__PROBLEM 1__.
Using the text on divorcing a narcissist, please give short answers to these:
(a) Who reviewed it?
(b) What are male victims of narcissism told to adjust to fit their situation?
(c) Which option is said to be really the only one that will allow emotionally healthy lives?
__PROBLEM 2__. In one to three sentences, explain why, according to the text on divorcing a narcissist, the husband gave lavish gifts, took his wife to amazing places and had great times with her.

== READING TEXT

You are currently viewing Do Narcissists Care if You Divorce Them?

Do Narcissists Care if You Divorce Them?

Reviewed by Karis A. Williams, MSMHC, LPC

You finally realize that for nearly your entire relationship you have meant very little to your husband.  (If you are a male victim of narcissism, adjust the spousal terms and pronouns to fit your situation.)  Sure, there were times he gave you lavish gifts, took you to amazing places, had great times with you.  But you realize it was all to make him look like an amazing husband and father.  Or because he wanted himself to feel like he had an amazing life with an amazing wife.  It just wasn’t at all about you as a person.

Once we realize that our narcissist spouses place no value in us as partners in our marriages, we realize that divorce is really the only option that will allow us to lead emotionally healthy lives.  But do narcissists care if you divorce them?

====
== DATASET ENTRIES

Simulation summary

Task: estimate the DFT (PBE) result for the (10-10) surface of SiGe (R-3m) (3.4 Å film, hydrogen-capped).
Answer: E_vac − E_CBM 2.98 eV

Q: What does r²SCAN+D3(BJ) give for the (3 1 1) antifluorite lithium telluride surface (11.8-Å-thick slab)?
A: The E_vac − E_CBM is 2.21 eV.

Q: What does DFT (PBEsol) give for the (0 1 0) SnGe2N4 surface (P21/m, #11) (4.8-Å-thick slab)?
A: The E_vac − E_CBM is 5.81 eV.

Task: estimate the DFT-LDA result for a 2D slab of lead tin oxide PbSn3O4 (Pmm2, #25) (1 monolayer) (remark: doubtful).
Answer: E_vac − E_CBM 3.09 eV

Task: estimate the HSE06@PBE result for the (11-20) GaAl2AsSb2 surface (P3m1, #156) (4.3-Å-thick slab).
Answer: E_vac − E_CBM 3.41 eV

Task: estimate the rSCAN result for the (1 0 0) surface plane of hafnium titanate (HfTiO4) (I-4m2, #119) (7.7-Å-thick slab).
Answer: E_vac − E_CBM 3.70 eV

Task: estimate the DFT (PBE) result for an Al-on-Cd substitution (Al(Cd)) in a sheet of cadmium iodide (CdI2) (in-plane strain ε_xx = ε_yy = +2.25%, 14.3% Al).
Answer: E_vac − E_CBM 4.13 eV

Task: estimate the HSE06 hybrid DFT result for the (11-20) surface of CsCd4P3 (R-3m) (10.9 Å film).
Answer: E_vac − E_CBM 3.48 eV

Task: estimate the DFT (PBEsol) result for the (11-20) surface of wurtzite MgTe (P63mc) (13.7 Å film).
Answer: E_vac − E_CBM 3.33 eV

Q: What does DFT (PBEsol) give for a sheet of ZrV2O6H2 (P-3m1) (2 layers)?
A: The E_vac − E_CBM is 5.19 eV.

Task: estimate the r2SCAN meta-GGA result for the (0 1 0) surface plane of scandium aluminum indium nitride Sc4AlInN6 (C2/m, #12) (9.4-Å-thick slab).
Answer: E_vac − E_CBM 2.28 eV

Q: What does PBE0@PBE give for a 2D slab of cadmium tin sulfide CdSnS2 (R3m, #160) (layer count 3) (remark: doubtful)?
A: The E_vac − E_CBM is 5.18 eV.

Q: What does DFT (PBEsol) give for the (11-20) surface plane of cadmium mercury telluride CdHgTe2 (P3m1, #156) (4.6-Å-thick slab)?
A: The E_vac − E_CBM is 3.43 eV.

Task: estimate the r2SCAN meta-GGA result for the (1 1 0) surface plane of aluminum nitride (AlN) (F-43m, #216) (15.6-Å-thick slab).
Answer: E_vac − E_CBM 2.52 eV
Measurements on AlN (phase not stated) find an electron affinity of 1.9 eV (clean surface, approximate).

Q: What does DFT (PBE) give for the (001) surface of KNaTe (Pnma) (18.8 Å film)?
A: The E_vac − E_CBM is 1.75 eV.

Q: What does revPBE+D3 give for the (11-20) surface of Cd3SeTe2 (P3m1) (4.6 Å film)?
A: The E_vac − E_CBM is 3.21 eV.

Task: estimate the vdW-DF-cx result for a sheet of SnGeS2Se2 (Pm) (1 layer) (remark: doubtful).
Answer: E_vac − E_CBM 5.48 eV

Q: What does RPBE give for the (11-20) surface plane of cadmium zinc telluride CdZnTe2 (R3m, #160) (8.9-Å-thick slab)?
A: The E_vac − E_CBM is 3.35 eV.

Task: estimate the DFT (PBE) result for the (11-20) In2AlAsSb2 surface (P3m1, #156) (9.0-Å-thick slab).
Answer: E_vac − E_CBM 3.98 eV

Q: What does DFT (PBE) give for the (11-20) surface of HfZr2S6 (P-3m1) (9.4 Å film)?
A: The E_vac − E_CBM is 4.88 eV.

Q: What does PBE0 give for a 2D slab of GeBiInTe4 (in-plane strain ε_xx = ε_yy = +1%) (remark: doubtful)?
A: The E_vac − E_CBM is 4.21 eV.

Task: estimate the DFT (PBEsol) result for the (10-10) B4 magnesium oxide surface (11.4-Å-thick slab).
Answer: E_vac − E_CBM 2.59 eV
Experimentally, MgO (Fm-3m) has an electron affinity of 1 eV.

Task: estimate the r2SCAN meta-GGA result for a sheet of InGa3Te2SeS (remark: doubtful).
Answer: E_vac − E_CBM 3.97 eV

Task: estimate the r2SCAN meta-GGA result for the (100) surface of rutile SnO2 (P42/mnm) (7.2 Å film).
Answer: E_vac − E_CBM 6.12 eV
In experiments on SnO2 (P42/mnm), the electron affinity is 4.3 eV.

Computed values

At the B3LYP-D4/C-PCM with 12 explicit outer waters level, [TeCl3(OH)(H2O)] in water (square pyramidal, singlet) shows an average tellurium–chlorine bond length of 2.542 Å, a ⟨r(Te–O_OH)⟩ of 1.941 Å, a mean bond length ⟨Te–O_w⟩ of 2.278 Å, a number of hydrogen bonds donated to outer-sphere water molecules of 3 and a n_HB accepted from outer-shell waters of 3.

Simulation summary

ScGa5N6 in Cm by GGA-PBE (remark: doubtful: it includes the strain energy of another functional's geometry) => formation energy from the elements -0.61 eV/atom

{"compound": "ZnMnF6", "space_group": "P312", "method": "WC", "formation enthalpy [eV per atom]": -2.27}
{"compound": "CsVF₆", "space_group": "F4̄3m", "method": "DFT-LDA", "formation enthalpy [eV per atom]": -3.24}
{"compound": "C₂Cl₆Br₅SeTa", "space_group": "Cmc2₁", "method": "DFT-LDA", "remark": "doubtful: it includes the strain energy of another functional's geometry", "formation enthalpy [eV per atom]": -0.56}
{"compound": "YRu₂Zn₃", "space_group": "P6/mmm", "method": "DFT (PBEsol)", "formation enthalpy [eV per atom]": -0.19}
{"compound": "Co₂PtNi₄", "space_group": "Imm2", "method": "SevenNet-l3i5 (machine-learned potential)", "formation enthalpy [eV per atom]": 0.00}
{"compound": "C₁₀H₈BI₂N₂", "space_group": "P1̄", "method": "BEEF-vdW", "formation enthalpy [eV per atom]": -0.12}
{"compound": "Cr₃PtN", "space_group": "P4̄m2", "method": "DFT (PBEsol)", "formation enthalpy [eV per atom]": -0.44}
{"compound": "Ti2Ag3", "space_group": "Cmcm", "method": "SCAN+rVV10", "remark": "doubtful: it includes the strain energy of another functional's geometry", "formation enthalpy [eV per atom]": -0.04}
{"compound": "Nb₂WCo₄Pt", "space_group": "Pmmm", "method": "r2SCAN meta-GGA", "formation enthalpy [eV per atom]": -0.03}
{"compound": "Sc₂BiSbTe₆", "space_group": "Cm", "method": "r²SCAN+rVV10+SOC", "remark": "doubtful: it includes the strain energy of another functional's geometry", "formation enthalpy [eV per atom]": -0.78}
{"compound": "TiV3Si2C6", "space_group": "P3m1", "method": "MACE-MPA-0 (machine-learned potential)", "formation enthalpy [eV per atom]": -0.03}
{"compound": "ordered ZnSe₀.₁₂₅Te₀.₈₇₅", "space_group": "Pmm2", "method": "HSE06 hybrid DFT", "formation enthalpy [eV per atom]": -0.64}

Calculated properties

HISS predicts that Zn5NiO6 (space group C2/m) has a total magnetic moment per atom of 0.2 μB per atom.
PBEsol+SOC gives Mg3Mn2HgTe6 (space group P3m1) (remark: not the ground state) a total magnetic moment per atom of 0.8 μB per atom.
PBEsol gives HfTiWN3 (space group I4mm) (remark: doubtful) a D(E) averaged from about 0.2 eV below to about 0.2 eV above EF of 0.373 states/eV per atom.
r²SCAN gives layered hexagonal MgMoN2 ((10-10)-plane biaxial strain: +4.5%, cell clamped out of plane) a nearest-neighbor distance averaged over all atoms of 2.146 Å, a shortest center-to-vertex distance in the Mg coordination polyhedron of 2.205 Å and a longest Mg–neighbour distance in the first coordination sphere of 2.258 Å.
SevenNet-l3i5 (machine-learned potential) gives ScAgSSe (space group R3m) a shear modulus (VRH average) of 18.50 GPa, a polycrystalline Young's modulus (Hill) of 50.57 GPa, a C11 of 84.01 GPa, a C12 of 42.28 GPa, a C13 of 52.38 GPa and a C33 of 123.8 GPa.
HISS predicts that Nb3Co2Cu (space group P-3m1) (uniaxial strain ∥ [11-20]: -2%) has a D(E) averaged from about 0.2 eV below to about 0.2 eV above EF of 0.486 states/eV per atom, a strain energy of 4.892 meV per atom and a stress along the uniaxial loading direction (positive for tension) of -5.534 GPa.
HSE06 predicts that ScSbGa2O6 (space group Pcc2) has a density ρ of 5.247 g/cm³, a nearest-neighbor distance averaged over all atoms of 1.886 Å, a cell length a of 4.880 Å, a unit-cell parameter b of 5.227 Å, a c of 9.979 Å and a mean interatomic distance between scandium and its 6 nearest neighbouring atoms of 2.172 Å.
PBEsol predicts that Hf2Nb2In (space group I4/mmm) has a D(E) averaged from about 0.2 eV below to about 0.2 eV above EF of 0.872 states/eV per atom, a shear modulus (VRH average) of 54.91 GPa, a polycrystalline Young's modulus (Hill) of 144.5 GPa, a C11 of 207.8 GPa, a C12 of 85.34 GPa and a C13 of 108.6 GPa.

DFT results

HSE06 predicts that strontium pyroantimonate weberite has a theoretical smallest valence-to-conduction band gap at the same k-point of 3.768 eV.

HSE12 predicts that cadmium metastannate (CdSnO3) (P2_1/m) (-0.75% uniaxial strain along [010]) has a theoretical smallest valence-to-conduction band gap at the same k-point of 2.914 eV. As measured, unstrained CdSnO3 (Pnma) has a band gap of 3.0 eV (powder).

HSE06 gives Al5P4As (Imm2) (at 8 GPa) a theoretical smallest valence-to-conduction band gap at the same k-point of 1.955 eV.

PBEsol predicts that AgGaGeO4 (I-4) (on the lattice of AgAlGeO4) has a theoretical smallest valence-to-conduction band gap at the same k-point of 1.313 eV.

r2SCAN+rVV10 predicts that CsLiCdO2 (C2/m) has a theoretical smallest valence-to-conduction band gap at the same k-point of 2.296 eV.

HSE06 gives HgZn3S4 (Cm) (at 2 GPa) a theoretical smallest valence-to-conduction band gap at the same k-point of 2.326 eV.

TM predicts that CdIn2GeO6 (R-3) has a theoretical smallest valence-to-conduction band gap at the same k-point of 1.088 eV.

HSE06 predicts that Sc2GaN3 (Cmcm) has a theoretical smallest valence-to-conduction band gap at the same k-point of 1.887 eV.

HISS gives K2LaTlI6 (R3) (on the lattice of K2YTlI6) a theoretical smallest valence-to-conduction band gap at the same k-point of 4.242 eV.

LDA predicts that GaAl5P5As (Cm) (+2% biaxial strain in the (001) plane) has a theoretical smallest valence-to-conduction band gap at the same k-point of 1.627 eV.

HSE06 predicts that Al2BP2As (P3m1) (+1% biaxial strain in the (0001) plane, other dimensions held) has a theoretical smallest valence-to-conduction band gap at the same k-point of 1.952 eV.

LDA predicts that 1T-hafnium disulphide (+1% biaxial strain in the (0001) plane) has a theoretical smallest valence-to-conduction band gap at the same k-point of 1.734 eV.

HSE06 gives double perovskite MgLa2GeO6 (at 20 GPa) a theoretical smallest valence-to-conduction band gap at the same k-point of 6.079 eV.

HSE06 predicts that rutile germanium oxide has a theoretical smallest valence-to-conduction band gap at the same k-point of 3.849 eV. As measured, GeO2 (P42/mnm) has a band gap of 4.68 eV (rutile).

HSE06 gives tin(II) selenide (SnSe) (P3m1) (-2.4% biaxial strain in the (0001) plane) (remark: doubtful) a theoretical smallest valence-to-conduction band gap at the same k-point of 1.935 eV. Measurements on unstrained SnSe (orthorhombic layered Pmcn, Pnma) find a smallest direct gap of 1.05 eV (300 K, polarised white-light reflection/transmission).

r²SCAN predicts that Sr2CaSnTe4 (P2/m) has a theoretical smallest valence-to-conduction band gap at the same k-point of 2.099 eV.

====

__RESPONSE BOX 1__.
(a) Karis A. Williams, MSMHC, LPC
(b) The spousal terms and pronouns
(c) Divorce

__RESPONSE BOX 2__. He did it all to make himself look like an amazing husband and father, or because he wanted to feel that he had an amazing life with an amazing wife. It wasn't at all about her as a person.